**Goal of the exercise:**
In the email about Content-Length and mbox files, which header in Netnews is described as being meaningful only on the server for which it was written?

**Extract:**
In <01LDM23SDIVE00005R(_at_)mauve(_dot_)mrochek(_dot_)com> 
ned+ietf-822(_at_)mrochek(_dot_)com writes:

q>FWIW, I do not regard schemes using Content-length: (there are several
incompatible variants) in lieu of colonless from lines as being legitimate mbox
files.

Why not? They exist (they even work in the contexts they were intended
for, which does not include the Wire). You can't bury your head in the
sand and assume otherwise.

Clearly, it needs to be written down somewhere that the Content-Length
MUST NOT occur within individual RFC 2822 messages (and must be
ignored/removed if it does). It is only meaningful where it was created by
the person/entity that created the mbox, and only for as long as the
message remained in that mbox. (A bit like the Xref header in Netnews,
which in only meaningful on the server for which it was written.)

(1) An optional parameter will likely be neither generated or read. I certainly
   wouldn't bother with it in the vaarious tools I've developed that deal
   with mbox files.

(2) A mandatory parameter stands a good chance of scaring people away from
   ever using the media type. Alternately, they'll use the media type
   but ignore the parameter requirement.

Yes, it certainly must not be mandatory.

(3) To the extent that people would generate such a parameter, I view the
   chances that it would be done correctly as fairly low.

(4) There are performance and security issues associated with the use of
   regular expressions. Writing a regexp that consumes vast amounts of
   CPU isn't hard, which means anyone developing, say, an automatic
   tool that accepts and converts labelled mbox files from random sources
   would be vulnerable. Very large mbox files are pretty common as well -
   I've seen a bunch weighing in at in excess of 2GB, so the performance
   impact of regexp scanning also cannot be ignored.

This is one of the things to be looked into when you come to design that
parameter. Yes it is possible to write obfuscated regular expressions, but
that does not mean that people will regularly do it. And remember that it
is only those lines beginning with "^From " that will ever consume any CPU
load.

-- 
Charles H. Lindsey ---------At Home, doing my own thing------------------------
Tel: +44 161 436 6131 Fax: +44 161 436 6133   Web: http://www.cs.man.ac.uk/~chl
Email: chl(_at_)clerew(_dot_)man(_dot_)ac(_dot_)uk      Snail: 5 Clerewood Ave, 
CHEADLE, SK8 3JU, U.K.

**Dataset section:**
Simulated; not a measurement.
{"formula": "LiSb3O4Br2", "space_group": "Amm2", "property": "Bader charges", "method": {"name": "r²SCAN, with Bader's analysis of the density", "program": "our DFT code", "known_error": "In our tests on over 100 crystals, our DFT code's and VASP's mean charges of an element differed by 0.01 e in the median, and by about 0.3 e at most, in perchlorates, where our DFT code's match a calculation with all the electrons."}, "notes": ["A Bader charge is not an oxidation state: in a salt it's usually smaller, and in an alloy it also counts how the atoms share the space.", "Our own script averages the atoms' charges, and gives any maximum of the density on a bond between two like atoms of a non-metal or metalloid to those atoms.", "The values leave out spin–orbit coupling.", "The remaining notes are on the crystal's structure and ground state.", "The gap in r²SCAN is typically 20 to 30% too narrow, by our tests."], "values": {"mean_charges_e": {"Li": 0.92, "Sb": 1.92, "O": -1.32, "Br": -0.69}, "mean_basin_volumes_Å3": {"Li": 3.9, "Sb": 17.6, "O": 13.5, "Br": 32.7}}, "structure": {"cell": {"a": 5.343, "b": 5.354, "c": 12.328}, "sites": [["Li", "2a", 0, 0, 0], ["Sb", "2a", 0, 0, 0.3489], ["Sb", "2b", 0.5, 0, 0.5257], ["Sb", "2b", 0.5, 0, 0.8504], ["O", "8f", 0.2562, 0.243, 0.4358], ["Br", "2a", 0, 0, 0.6922], ["Br", "2b", 0.5, 0, 0.1808]], "relaxed_in": "r²SCAN", "starting_structure": "a calculated one, made by putting other elements into a structure from the Materials Project or the Crystallography Open Database and relaxing it with the learned potential PET-OMat"}, "ground_state": {"method": "r²SCAN", "program": "our DFT code", "energy_above_hull_meV_per_atom": 20, "magnetic_order": "none"}, "run_times": {"this_property": ["Our DFT code, r²SCAN single point with Bader charges (10 atoms, 200 k-points): 23 s on 4 vCPUs (Intel Xeon)."]}}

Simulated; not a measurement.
{"formula": "Mg8Ni2In", "space_group": "C2/m", "property": "plasma frequency and Fermi velocity", "method": {"name": "r²SCAN", "program": "The DFT code and BoltzTraP2 26.3.1", "known_error": "In our tests on 28 metals, its plasma frequencies missed the measured ones by 13% in the median and were mostly too high, most of all in the magnets Fe and FeSn, at 1.7 and 2.6 times the measured."}, "notes": ["BoltzTraP2 interpolated the bands from 2010 irreducible k-points. The sums over the Fermi surface are at 300 K, without spin–orbit coupling. The plasma frequency is Drude's, unscreened. All electrons are taken to have one mean free path λ, which isn't calculated. Correlations that make electrons heavier are left out."], "values": {"plasma_frequency_eV": 4.9, "rms_fermi_velocity_1e5_m_per_s": 7.0, "resistivity_times_mean_free_path_1e-16_ohm_m2": 15.5, "lowest_plasma_frequency_eV": 4.39, "highest_plasma_frequency_eV": 5.39, "resistivity_times_mean_free_path_along_best_axis_1e-16_ohm_m2": 13.8, "resistivity_times_mean_free_path_along_worst_axis_1e-16_ohm_m2": 18.7}, "structure": {"cell": {"a": 7.942, "b": 11.804, "c": 4.855, "beta": 103.5}, "sites": [["Mg", "4g", 0, 0.2543, 0], ["Mg", "4i", 0.3892, 0, 0.2034], ["Mg", "8j", 0.1947, 0.134, 0.5765], ["Ni", "4h", 0, 0.3176, 0.5], ["In", "2a", 0, 0, 0]], "relaxed_in": "r²SCAN", "starting_structure": "a calculated one from the Alexandria database"}, "ground_state": {"method": "r²SCAN", "program": "dft", "energy_above_hull_meV_per_atom": 69, "magnetic_order": "none"}, "notes_on_the_results": {"notes": ["The plasma frequency is 5.39 eV at 18° from [10−1], 4.87 along b and 4.39 at 10° from [101], with a root mean square of 4.90. On their own k-mesh, these sums have 0.38 states per eV and atom at the Fermi level.", "The resistivity times λ is 13.8 × 10⁻¹⁶ Ω m² at 17° from [10−1], 14.9 along b and 18.7 at 10° from [101], with a harmonic mean of 15.5."]}, "run_times": {"this_property": ["r²SCAN single point with band energies, 8 runs (11 atoms, 200 k-points): from 11 s (bands at 320 k-points) to 33 s (bands at 1,005 k-points) on 16 vCPUs, summing to 2.2 min.", "BoltzTraP2, band interpolation and Boltzmann transport, 4 runs (11 atoms, 7 bands): from 9 s (103 irreducible k-points) to 31 s (2,010 irreducible k-points) on 4 vCPUs (AMD EPYC), summing to 64 s.", "Together these used 40 vCPU-minutes."]}}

**Result for this exercise:**
The Xref header.